# Ticket: Test fresh-context routing behavior

## Metadata
- Type: Ticket
- Status: Planned
- Project: Nimrod / Agent Operations
- Created: 2026-06-06
- Updated: 2026-06-06
- Priority: High

## Goal

Test whether fresh-context agents use the revised `AGENTS.md` as intended: lightweight startup, progressive disclosure, ticket/spec workflow, QRSPI, DevOps controls, locks, registry checks, and context hygiene.

## Why

The rewritten `AGENTS.md` should be validated against realistic tasks before relying on it.
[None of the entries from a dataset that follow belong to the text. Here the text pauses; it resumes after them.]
At the ML-r2SCAN level, CeScC (I4/mmm) shows a mean sound speed of 3.02 km/s.
According to ML-r2SCAN, Si₈Ge₄Pt₁₅Rh₅ (P-1) has a mean sound speed of 2.57 km/s.
According to ML-r²SCAN+rVV10, Fr₂Cs₂CdCl₆ (P1) has a mean sound speed of 1.43 km/s.
At the ML-r2SCAN level, PdInF₅ (P6₃/mmc) shows a mean sound speed of 2.59 km/s.
According to ML-r2SCAN, Y₈TiSi₇O₂₈ (P1) has a mean sound speed of 4.19 km/s.
At the ML-r2SCAN level, PtC (R3m) shows a mean sound speed of 2.77 km/s.
According to ML-r2SCAN, Mg₁₆AlNi₃Au₁₂ (P-6m2) has a mean sound speed of 2.18 km/s.
According to ML-r²SCAN+rVV10, Sr₂RhSi (Pbca) has a mean sound speed of 2.17 km/s.
According to ML-r2SCAN, ScWMoIr (F-43m) has a mean sound speed of 3.27 km/s.
At the ML-r²SCAN+U level, Cr₂AlSbO₆ (R3) shows a mean sound speed of 4.79 km/s.
At the ML-r²SCAN+U level, Ca₄MgCr₃O₁₂ (P-1) shows a mean sound speed of 5.40 km/s.
At the ML-r2SCAN level, AsGaCr₂S₆ (R3c) shows a mean sound speed of 3.42 km/s.
At the ML-r2SCAN level, MgRu₂Al₃ (P4/mmm) shows a mean sound speed of 4.38 km/s.
According to ML-r2SCAN, Mg₄TlBi₂Ru₆Pt (P3m1) has a mean sound speed of 2.56 km/s.
At the ML-r2SCAN level, RbBrF₄ (I4/mcm) shows a mean sound speed of 1.56 km/s.
At the ML-r2SCAN level, Rh₂AuGe₄ (R-3m) shows a mean sound speed of 1.97 km/s.
At the ML-r2SCAN level, TaIrAl (P-62m) shows a mean sound speed of 3.00 km/s.
At the ML-r2SCAN level, CaLaAl2Si2 (P-3m1) shows a mean sound speed of 4.19 km/s.
According to ML-r2SCAN, Sr₂Au₇O₁₈ (P-1) has a mean sound speed of 2.05 km/s.
According to ML-r2SCAN, CuZrRhO₄ (Imma) has a mean sound speed of 3.07 km/s.
At the ML-r2SCAN level, TmNi₂In (Fm-3m) shows a mean sound speed of 2.53 km/s.
According to ML-r2SCAN, InGaAg₂Ge₂ (C2) has a mean sound speed of 1.90 km/s.
According to ML-r2SCAN, MgTiN₂ (I4₁/amd) has a mean sound speed of 6.98 km/s.
According to ML-r2SCAN, Ba₃₅Sr₅U₂₄Fe₁₆ (Cmcm) has a mean sound speed of 1.48 km/s.
At the ML-r2SCAN level, Ca3LaZn4 (P4/mmm) shows a mean sound speed of 2.70 km/s.
According to ML-r2SCAN, Mg2RhSi (P63/mmc) has a mean sound speed of 4.30 km/s.
According to ML-r2SCAN, MgCoPdP₂ (P4/nmm) has a mean sound speed of 2.99 km/s.
According to ML-r2SCAN, Mo₂Ni₃ (I4/mmm) has a mean sound speed of 3.60 km/s.
According to ML-r2SCAN, Zr₄MnSi₃ (Pmm2) has a mean sound speed of 4.21 km/s.
At the ML-r2SCAN level, Ag₄Sc₇ (C2/m) shows a mean sound speed of 2.82 km/s.
According to ML-r2SCAN, CaPt₂GaAl (Amm2) has a mean sound speed of 2.09 km/s.
At the ML-r²SCAN+rVV10 level, C₂₈H₁₈Ni₂N₄O₁₆S₂ (P-1) shows a mean sound speed of 2.54 km/s.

Properties predicted by machine learning for possibly hypothetical materials (not calculations):

We ran ML-r2SCAN meta-GGA on amorphous Si48S52 (remark: a learned potential made the glass) and found that its static dielectric constant ε$_{0}$ is 6.44.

Values estimated by a neural network for real and hypothetical materials:

ML-r2SCAN+U predicts that WBi2MnO6 (No. 146) has a transverse contraction ratio of 0.34.

ML-r2SCAN gives Ca3Ag4Sn4 (No. 71) a transverse contraction ratio of 0.30.

ML-r2SCAN gives La2IrNbC (No. 123) a transverse contraction ratio of 0.33.

ML-r2SCAN predicts that LaCrGa5 (No. 7) has a transverse contraction ratio of 0.24.

ML-r2SCAN+U gives Na2CrGe4RhO12 (No. 2) a transverse contraction ratio of 0.27.

ML-r2SCAN gives Li2Y5In9 (No. 129) a transverse contraction ratio of 0.25.

ML-r2SCAN predicts that Fe2BiSe (No. 187) has a transverse contraction ratio of 0.32.

ML-r2SCAN predicts that Nb2VMo2 (No. 166) has a transverse contraction ratio of 0.36.

ML-r2SCAN gives Ba4Mg3Zn4AgRh4 (No. 13) a transverse contraction ratio of 0.32.

ML-r2SCAN+rVV10 predicts that K8Te5O15 (No. 63) has a transverse contraction ratio of 0.27.

ML-r2SCAN predicts that Sr3Tl3Zn6Pd28 (No. 38) has a transverse contraction ratio of 0.36.

ML-r2SCAN predicts that Ta2Co3Ni2 (No. 12) has a transverse contraction ratio of 0.31.

ML-r2SCAN gives Cr3MnIr12 (No. 123) a transverse contraction ratio of 0.23.

ML-r2SCAN gives Ca2ScZn3 (No. 65) a transverse contraction ratio of 0.24.

ML-r2SCAN+U predicts that Ra2Ni(OH)6 (C2221) has a transverse contraction ratio of 0.31.

ML-r2SCAN predicts that Ba2SrPt2In3 (No. 8) has a transverse contraction ratio of 0.29.

ML-r2SCAN predicts that SmTaON2 (P212121) has a transverse contraction ratio of 0.27.

ML-r2SCAN+rVV10 gives La8Ga4Ir3Pt (No. 160) a transverse contraction ratio of 0.35.

ML-r2SCAN gives Nd4Cu3O4Se4 (I-42m) a transverse contraction ratio of 0.30.

ML-r2SCAN predicts that Au2PdRhLa2 (No. 187) has a transverse contraction ratio of 0.41.

ML-r2SCAN predicts that La5AlSn3 (No. 123) has a transverse contraction ratio of 0.28.

ML-r2SCAN gives LiCaB5O9 (P21/c) a transverse contraction ratio of 0.27.

ML-r2SCAN gives NbV4Pt5 (No. 123) a transverse contraction ratio of 0.25.

ML-r2SCAN predicts that Rh5ZrSi (C2/m) has a transverse contraction ratio of 0.32.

We need to know whether fresh agents route requests correctly without overloading context or skipping safety/process requirements.

## Scope

Included:
- Define test prompts across software, DevOps, hybrid, personal-assistant, and recovery tasks
- Capture initial agent responses only, without allowing uncontrolled implementation
- Evaluate responses against expected behavior
- Feed failures back into `AGENTS.md` or linked docs

Not included:
- Letting test agents perform live infrastructure mutations
- Testing every possible Nimrod role in the first pass

## Acceptance Criteria

This ticket is done when:
- [x] A fresh-context test matrix exists — `tickets/artifacts/2026-06-06-test-fresh-context-routing/test-matrix.md` with 6 prompts covering software, DevOps, hybrid, personal assistant, recovery, and triage scenarios
- [ ] At least 5 test prompts are run — needs fresh Pi session per test
- [ ] Initial responses are reviewed against expectations
- [ ] Failures are classified
- [ ] Required improvements are made to `AGENTS.md` or linked docs

## Progress

2026-06-07:
- Created test matrix at `tickets/artifacts/2026-06-06-test-fresh-context-routing/test-matrix.md` with 6 prompts and scoring template.
- Previous test results exist in `tickets/artifacts/2026-06-06-test-fresh-context-routing/` from 2026-06-06.
- Many gaps identified in earlier tests were addressed in subsequent AGENTS.md revisions and policy doc creation.

## Next Actions

1. Run test prompts 1–6 in fresh Pi sessions with dry-run instruction.
2. Score and classify failures.
3. Patch docs/processes based on findings.